According to the essay on David Tomb, in which traditional genre does the artist work?

> Selected passage

★ ★ ★ ★ ★

An Essay on
David Tomb *
by
Harry Roche
Never
one to hop aboard crowded bandwagons or morph into some trendy chameleon slavishly
mirroring the latest art world fad, David Tomb doggedly follows his own path.
As legions of lesser artists scurry to chart brave new worlds in cyberspace,
the digital world, and other high-tech media at the outset of the new millennium,
the San Francisco artist quietly forges ahead within that traditional yet
nowadays passe genre -- portraiture. Tomb's aesthetic universe has revolved
around the solitary human figure for the better part of two decades now. These
days, the 40 year-old is quite possibly the finest practitioner of what might
be termed "figurative expressionism" in the greater San Francisco
Bay Area.
Although better known as a painter, the dozen or so drawings that comprise
"Twitch" reveal his considerable gifts as a draftsman. Whereas a
colorful canvas might obscure a painting's linear and structural underpinnings,
the whiplash charcoal gestures that simultaneously define a body/object while
existing independently as abstract marks come to the forefront in these barer-boned
drawings. Like all great artists, Tomb has mined art history's rich past and
assimilated a personal pantheon of favored masters: Francis Bacon, Lucien
Freud, Alice Neel, and Willem de Kooning (as well as Pablo Picasso, Jean-Auguste
Dominique Ingres, Edouard Manet et al.). Yet even as he lays bare and infuses
these disparate influences into his work, Tomb manages to meld this ecumenical
potpourri into something distinctly his own.

★ ★ ★ ★ ★

> Available data

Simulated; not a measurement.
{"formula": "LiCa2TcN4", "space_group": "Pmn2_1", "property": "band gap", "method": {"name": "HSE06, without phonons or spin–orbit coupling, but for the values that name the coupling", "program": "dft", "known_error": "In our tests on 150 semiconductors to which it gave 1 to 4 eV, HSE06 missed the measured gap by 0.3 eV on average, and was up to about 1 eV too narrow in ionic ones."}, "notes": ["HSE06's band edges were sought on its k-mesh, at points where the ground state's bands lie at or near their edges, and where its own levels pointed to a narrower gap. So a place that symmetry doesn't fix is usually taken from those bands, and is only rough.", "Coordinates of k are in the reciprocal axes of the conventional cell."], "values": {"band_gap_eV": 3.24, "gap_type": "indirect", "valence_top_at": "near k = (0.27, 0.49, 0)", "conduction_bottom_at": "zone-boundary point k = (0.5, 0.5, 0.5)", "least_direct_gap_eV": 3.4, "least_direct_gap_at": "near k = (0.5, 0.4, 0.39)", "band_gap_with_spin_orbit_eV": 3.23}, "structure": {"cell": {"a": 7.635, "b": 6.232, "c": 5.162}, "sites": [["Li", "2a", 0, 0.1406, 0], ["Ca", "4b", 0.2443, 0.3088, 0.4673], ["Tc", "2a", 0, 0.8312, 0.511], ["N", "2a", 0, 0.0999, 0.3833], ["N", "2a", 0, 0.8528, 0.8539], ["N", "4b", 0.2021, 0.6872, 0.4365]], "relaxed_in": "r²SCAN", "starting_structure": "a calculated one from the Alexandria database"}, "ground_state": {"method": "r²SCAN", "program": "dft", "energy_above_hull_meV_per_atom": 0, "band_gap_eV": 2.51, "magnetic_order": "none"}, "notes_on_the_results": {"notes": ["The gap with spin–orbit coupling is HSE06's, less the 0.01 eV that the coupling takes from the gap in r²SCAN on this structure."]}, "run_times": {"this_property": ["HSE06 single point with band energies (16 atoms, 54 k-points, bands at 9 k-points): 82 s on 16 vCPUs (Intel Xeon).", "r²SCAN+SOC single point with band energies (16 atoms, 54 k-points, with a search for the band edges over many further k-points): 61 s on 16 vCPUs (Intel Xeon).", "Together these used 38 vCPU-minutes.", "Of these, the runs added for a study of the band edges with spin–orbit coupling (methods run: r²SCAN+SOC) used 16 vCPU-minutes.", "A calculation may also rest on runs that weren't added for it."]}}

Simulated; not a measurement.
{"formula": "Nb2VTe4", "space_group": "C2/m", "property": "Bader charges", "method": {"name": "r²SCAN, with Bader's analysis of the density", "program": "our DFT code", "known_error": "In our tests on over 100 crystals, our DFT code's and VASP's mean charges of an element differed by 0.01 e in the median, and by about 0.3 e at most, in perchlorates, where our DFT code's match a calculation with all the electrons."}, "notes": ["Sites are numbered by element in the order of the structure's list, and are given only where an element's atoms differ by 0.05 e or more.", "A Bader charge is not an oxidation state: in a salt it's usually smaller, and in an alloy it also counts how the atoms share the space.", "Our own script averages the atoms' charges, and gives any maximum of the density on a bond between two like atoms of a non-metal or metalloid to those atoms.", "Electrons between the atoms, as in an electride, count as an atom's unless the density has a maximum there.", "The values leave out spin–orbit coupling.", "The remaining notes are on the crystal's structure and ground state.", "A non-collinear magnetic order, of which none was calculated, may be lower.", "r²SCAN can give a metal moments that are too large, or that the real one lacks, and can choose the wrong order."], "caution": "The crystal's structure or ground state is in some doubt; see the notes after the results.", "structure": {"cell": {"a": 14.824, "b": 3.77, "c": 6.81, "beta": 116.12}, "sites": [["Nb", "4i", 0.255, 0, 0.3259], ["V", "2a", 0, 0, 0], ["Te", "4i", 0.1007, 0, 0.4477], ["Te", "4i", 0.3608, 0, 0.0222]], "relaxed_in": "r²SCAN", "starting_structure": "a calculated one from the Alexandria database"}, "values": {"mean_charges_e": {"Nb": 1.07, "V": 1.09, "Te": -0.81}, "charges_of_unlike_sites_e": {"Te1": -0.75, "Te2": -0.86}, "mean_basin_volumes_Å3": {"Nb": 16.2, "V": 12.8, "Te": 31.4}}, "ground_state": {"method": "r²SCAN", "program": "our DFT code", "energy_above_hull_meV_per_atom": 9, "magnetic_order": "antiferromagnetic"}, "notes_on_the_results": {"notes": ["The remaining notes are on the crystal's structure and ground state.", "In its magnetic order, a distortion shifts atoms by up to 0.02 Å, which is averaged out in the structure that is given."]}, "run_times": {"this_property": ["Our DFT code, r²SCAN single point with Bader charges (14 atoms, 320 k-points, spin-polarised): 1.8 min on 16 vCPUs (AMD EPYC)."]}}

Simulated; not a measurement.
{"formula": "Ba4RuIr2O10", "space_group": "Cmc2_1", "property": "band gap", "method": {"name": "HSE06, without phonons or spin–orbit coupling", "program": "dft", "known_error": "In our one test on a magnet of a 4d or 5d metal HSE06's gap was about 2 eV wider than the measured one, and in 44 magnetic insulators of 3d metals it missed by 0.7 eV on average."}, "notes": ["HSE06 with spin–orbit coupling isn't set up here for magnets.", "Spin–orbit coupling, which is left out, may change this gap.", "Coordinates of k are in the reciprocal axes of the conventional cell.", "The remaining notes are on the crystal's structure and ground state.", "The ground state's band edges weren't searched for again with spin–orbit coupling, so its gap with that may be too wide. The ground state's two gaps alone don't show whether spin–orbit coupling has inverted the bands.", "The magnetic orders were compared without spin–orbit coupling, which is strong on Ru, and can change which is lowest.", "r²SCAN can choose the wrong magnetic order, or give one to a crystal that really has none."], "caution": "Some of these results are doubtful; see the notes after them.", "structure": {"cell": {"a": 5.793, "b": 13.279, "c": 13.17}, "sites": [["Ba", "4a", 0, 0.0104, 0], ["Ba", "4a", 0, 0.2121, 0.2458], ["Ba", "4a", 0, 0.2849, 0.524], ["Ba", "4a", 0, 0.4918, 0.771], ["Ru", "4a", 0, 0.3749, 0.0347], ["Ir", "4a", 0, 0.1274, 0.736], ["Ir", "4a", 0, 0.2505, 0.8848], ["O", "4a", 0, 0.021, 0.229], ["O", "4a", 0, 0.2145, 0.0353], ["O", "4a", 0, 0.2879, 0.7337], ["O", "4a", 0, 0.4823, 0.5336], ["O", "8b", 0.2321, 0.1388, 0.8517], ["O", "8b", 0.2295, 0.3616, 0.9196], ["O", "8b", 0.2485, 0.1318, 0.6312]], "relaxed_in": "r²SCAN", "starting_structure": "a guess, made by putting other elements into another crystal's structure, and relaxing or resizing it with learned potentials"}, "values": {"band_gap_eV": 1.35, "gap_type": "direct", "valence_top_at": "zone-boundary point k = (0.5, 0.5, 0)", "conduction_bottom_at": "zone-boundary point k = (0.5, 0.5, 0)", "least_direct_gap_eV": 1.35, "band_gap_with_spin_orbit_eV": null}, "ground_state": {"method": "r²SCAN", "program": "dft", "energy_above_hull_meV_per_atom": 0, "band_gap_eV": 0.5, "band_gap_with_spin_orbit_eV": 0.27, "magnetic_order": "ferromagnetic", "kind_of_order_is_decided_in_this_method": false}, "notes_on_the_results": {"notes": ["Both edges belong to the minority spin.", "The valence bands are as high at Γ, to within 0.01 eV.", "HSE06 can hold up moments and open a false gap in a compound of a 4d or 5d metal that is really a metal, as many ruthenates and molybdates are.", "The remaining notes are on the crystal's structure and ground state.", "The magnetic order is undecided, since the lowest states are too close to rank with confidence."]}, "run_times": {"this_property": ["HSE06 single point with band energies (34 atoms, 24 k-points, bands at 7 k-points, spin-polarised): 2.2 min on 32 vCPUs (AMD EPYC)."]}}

★ ★ ★ ★ ★

> Exercise answer
Portraiture.